The reporting showed “the appearance or reality of dozens of former officeholders using their campaign accounts as slush funds, or to continue paying for expenses that may have been permissible during their time in office but ceased to be so after they left office,” the petition says.
It asks the FEC to clarify that such spending is not allowed.
Meanwhile, U.S. Rep. Kathy Castor, D-Tampa, told the Times/WTSP that she is drafting a bill to “rein this in.”
“If they’re dead, they’re a lobbyist, they’ve been out of the Congress for many years they should not be able to tap their campaign funds for their personal expenses or their lobbying expenses,” Castor said.
She said there should be a time limit on how long campaigns are allowed to remain open, and lawmakers should not be allowed to pay family members after they leave office.
U.S. Rep. Charlie Crist, D-St. Petersburg, said he would support a bill placing more restrictions on spending once out of office.
“I think it’s remarkable some would have campaign funds open that long and some even after individuals are deceased,” he said. “It strikes me as wrong and we need to fix it.”
Other members of Florida’s congressional delegation did not return calls and emails seeking comment.
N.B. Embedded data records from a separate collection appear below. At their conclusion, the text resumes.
Within ωB97M-V/SMD//B3LYP-D4, the reaction Si(OSiH3)3-OH + HF + HCl (aq, Si-O cleavage, SiO2 cluster model) (associative route in 1 M pre-associated etchant with 3 extra explicit solvent waters) (remark: this method missed its lab check) is found to have a G(reactant complex) − G(separated reactants) at 25 °C of 23.4 kJ/mol, a ΔG at 25 °C from the separated reactants to the first transition state (Si–F bond formation with hydrogen transfer) of 63.4 kJ/mol, a relative Gibbs energy of intermediate 1 (adduct, 25 °C, separated reactants = 0) of 45.5 kJ/mol, a relative free energy at 25 °C of the adduct formed as the second intermediate, with the sum of the isolated reactants set to zero of 40.4 kJ/mol, an Int3 adduct free energy vs. free reactants (25 °C) of 40.3 kJ/mol and a free energy of the adduct INT4 relative to the isolated reactants at 25 °C of 32.2 kJ/mol.
Within LC-ωPBE-D3(BJ)/SMD//B3LYP-D4, the aqueous cleavage of the Si-H bond of Si(OSiH3)2(SiH3)-H (a cluster model of silicon's native oxide) by F⁻ (1 M etchant, 3 more waters treated explicitly, associative channel) (remark: this method missed its lab check) is found to have a G(reactant complex) − G(separated reactants) at 25 °C of 29.5 kJ/mol, a relative Gibbs energy of the intermediate adduct (25 °C, separated reactants taken as zero) of 30.2 kJ/mol, a Gibbs free energy ΔG at 25 °C of the second transition state, in which the Si–H bond breaks and hydrogen is transferred, referenced to infinitely separated reactants of 77.0 kJ/mol and a ΔG(separated reactants → product complex) at 25 °C of -51.2 kJ/mol.
Within ωB97M-V/SMD//B3LYP-D4, the aqueous cleavage of the Si-O bond of Si(OCH3)2(CH2OC(O)(C(CH3)(=CH2)))-OCH3 by OH⁻ (1 M etchant, 3 more waters treated explicitly, associative channel) (remark: this method missed its lab check) is found to have a G(reactant complex) − G(separated reactants) at 25 °C of 29.8 kJ/mol, a ΔG‡(TS1) vs. separated reactants (Si–O formation, 25 °C) of 54.2 kJ/mol, a relative Gibbs energy of the intermediate adduct (25 °C, separated reactants taken as zero) of 4.4 kJ/mol, a relative Gibbs energy of TS2 at 25 °C (Si-O cleavage and 2 H transfers, separated reactants set to zero) of 36.0 kJ/mol and a ΔG(separated reactants → product complex) at 25 °C of -22.6 kJ/mol.
the aqueous oxidation of the Si-Si bond of Si(SiH3)(CH3)(OH)-SiH3 (a cluster model of silicon with carbon) by HO2⁻ (3 additional explicit water molecules, 1 M etchant, stepwise oxidation) was studied in DLPNO-CCSD(T)/CBS//B3LYP-D4 plus ωB97M-V/SMD solvation (remark: this method missed its lab check), where its G(reactant complex) − G(separated reactants) at 25 °C equals -10.1 kJ/mol, its ΔG‡(TS1) vs. separated reactants (Si–O formation, 25 °C) equals 32.9 kJ/mol, its relative Gibbs energy of the intermediate adduct (25 °C, separated reactants taken as zero) equals 21.3 kJ/mol, its Gibbs free energy of TS2 (Si–O formation, Si–Si and O–O cleavage, H transfer) relative to the separated reactants at 25 °C equals 23.1 kJ/mol and its ΔG(separated reactants → product complex) at 25 °C equals -550.7 kJ/mol.
the aqueous reaction between the OH⁻ anion and Si(CH2SiH3)2F-CH2SiH3 (a cluster analogue of SiC or SiCO) that breaks the Si–C linkage (1 M etchant, 3 more waters treated explicitly, associative channel) was studied in ωB97M-V/C-PCM//B3LYP-D4 (remark: this method missed its lab check), where its G(reactant complex) − G(separated reactants) at 25 °C equals 44.3 kJ/mol, its ΔG‡(TS1) vs. separated reactants (Si–O formation, 25 °C) equals 49.6 kJ/mol, its relative Gibbs energy of the intermediate adduct (25 °C, separated reactants taken as zero) equals 17.1 kJ/mol, its Gibbs energy at 25 °C of the second transition state, where the Si–C bond is cleaved and hydrogen is transferred, referenced to infinitely separated reactants equals 94.7 kJ/mol and its ΔG(separated reactants → product complex) at 25 °C equals -91.0 kJ/mol.
Ti-O bond breaking by HF2⁻(aq) in TiO2 modeled as a TiF3-OTi(OH)3 cluster (pathway with the entering group first bound to the metal, at 1 M etchant with 3 more explicit waters) was studied in PBE0-D3(BJ)/SMD//B3LYP-D4 (remark: this method missed its lab check; includes the metal's uptake of water; the metal may hold too few waters; forms with a further bridge, which can be much lower, were left out), where its G(reactant complex) − G(separated reactants) at 25 °C equals -29.6 kJ/mol, its ΔG at 25 °C from the separated reactants to the first transition state (Ti–F bond formation with hydrogen transfer) equals -4.3 kJ/mol, its free energy of intermediate 1 (bond not yet cleaved, new ligand other than water bound to the metal) at 25 °C with respect to the separated reactants equals -47.1 kJ/mol, its G(TS2) − G(separated reactants) for the Ti–F bond-forming and H-transfer step at 25 °C equals -24.5 kJ/mol, its ΔG(IM2) relative to isolated reactants (bond unbroken, new metal-bound group other than H₂O, T = 25 °C) equals -59.6 kJ/mol and its Gibbs free energy of TS3 (H transfer) relative to the separated reactants at 25 °C equals -51.4 kJ/mol.
attack by H2O2, with retention of its O–O bond, that ruptures the Y–O bond of an YCl2(H2O)-OY(OH)2(H2O) cluster representing Y2O3 in aqueous medium (pathway with the entering group first bound to the metal, at 1 M etchant with 3 more explicit waters) was studied in LC-ωPBE-D3(BJ)/SMD//B3LYP-D4 (remark: this method missed its lab check; includes the metal's uptake of water; the metal may hold too few waters; forms with a further bridge, which can be much lower, were left out), where its G(reactant complex) − G(separated reactants) at 25 °C equals -80.1 kJ/mol, its ΔG‡(TS1) vs. separated reactants (Y–O formation, 25 °C) equals -50.2 kJ/mol, its free energy of intermediate 1 (bond not yet cleaved, new ligand other than water bound to the metal) at 25 °C with respect to the separated reactants equals -77.0 kJ/mol, its ΔG(IM2) relative to isolated reactants (bond unbroken, new metal-bound group other than H₂O, T = 25 °C) equals -86.0 kJ/mol, its free energy at 25 °C of the third activated complex (2 hydrogen transfers) with the separated reactants taken as zero equals -55.0 kJ/mol and its Gibbs free energy at 25 °C of the 3rd intermediate (bond uncleaved, newly coordinated non-aqua ligand on the metal) minus that of the isolated reactants equals -54.6 kJ/mol.
Within ωB97M-V/C-PCM//B3LYP-D4, the aqueous oxidation of the Si-Si bond of SiH3-SiH3 (a cluster model of silicon) by peracetic acid with HF (3 extra explicit H2O, preassociated etchant at 1 mol/L, concerted oxidation) (remark: this method missed its lab check) is found to have a G(reactant complex) − G(separated reactants) at 25 °C of 37.7 kJ/mol, a Gibbs energy of the transition state relative to the separated reactants (2 Si-O bonds form, Si-Si breaks, O-O breaks and 4 H transfers, 25 °C) of 127.8 kJ/mol and a ΔG(separated reactants → product complex) at 25 °C of -481.1 kJ/mol.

The petition calls on the FEC to specify what costs former lawmakers can expense with campaign donations. It also asks the agency to place a time limit on how long campaign accounts can remain open.
The current law allows ex-lawmakers and losing candidates to keep their campaigns running forever, even if they never re-enter politics.
It states that donations should be spent on campaigning and the cost of being in office. They can also be refunded to donors or given away to other candidates, political committees or charities.
But the Times/WTSP investigation, called “Zombie Campaigns,” identified more than 100 campaigns that carried on spending at least two years after their candidate left office. In 20 cases, the campaigns stayed open for more than a decade.
The investigation found retired lawmakers buying airline tickets, club memberships, a limo trip, parking and new computers, among other items. It also found spending on campaign expenses like cell phones, utilities, office rent and internet services, even though the candidate was no longer campaigning.
“There’s not just one or two former Congress members out there breaking the law,” said Adav Noti, a former attorney for the FEC who is now a senior director at the Campaign Legal Center. “There seems to be widespread sense that the rules do not cover activity once the politicians are out of office.”
FEC officials declined to comment on the petition.
Under agency rules, commissioners will now decide whether to conduct a hearing on the CLC’s petition, which would include allowing the public and other parties time to comment.
It could also make a recommendation to Congress to pass legislation to tackle the issue.